The building is due to close as a retained fire station at the end of this year.

But West Yorkshire Fire and Rescue Auth-ority’s Community Safety Committee has agreed a package to enable councillors to reach the next stage in their attempt to keep the premises open as an emergency service centre instead.

Councillor John Huxley, chairman of Worth Valley Joint Transport and Emergency Services Committee, which includes representatives from Haworth, Oxenhope and Keighley councils, said councillors now have a plan in front of them that they will discuss in detail.

He said: “It’s been a long process because there was no similar model in the country we could study.

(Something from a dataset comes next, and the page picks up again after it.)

Relaxed structures: Cs2Tl3I5

In Cs2Tl3I5, a fraction x of the I atoms was replaced by Br. Every composition used one cell of 10 atoms with 5 of these sites, and the atoms and the lattice relaxed.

“It’s a ground-breaking concept, and if we succeed in making it work, it could provide the basis for other similar community-run schemes for rural communities.

“After all the discussions, we’ve reached a position where we can recommend to our respective councils a concept we believe will give us the basis to ultimately keep fire-fighting in the Worth Valley and, at the same time, create a service centre that will keep our communities safe.”

The plan to keep the property open in its new guise was tabled for discussion at Haworth, Cross Roads and Stanbury Parish Council’s meeting on Tuesday.

It will also be debated by Keighley Town Council and Oxenhope Parish Council.

If a community takeover of the fire station becomes a reality, this will see the creation of a volunteer-run service that would be fully trained in fire prevention and other community safety skills.

Ultimately, it is hoped the centre could gradually increase its skill-base to a point where a volunteer fire-fighting unit, complementary to the full-time firefighters at Keighley Fire Station, could be established.

Campaigners would also like to see the building act as a hub for not only fire and rescue, but as a base for neighbourhood policing and for the Calderdale Hill Rescue Service.

Deputy chief fire officer Steve Beckley said: “We already use volunteers to support our community safety activity in some areas, and this project offers an exciting opportunity to formalise a true partnership, where local people contribute to keeping their community safe by preventing fires and other incidents, such as road traffic collisions.”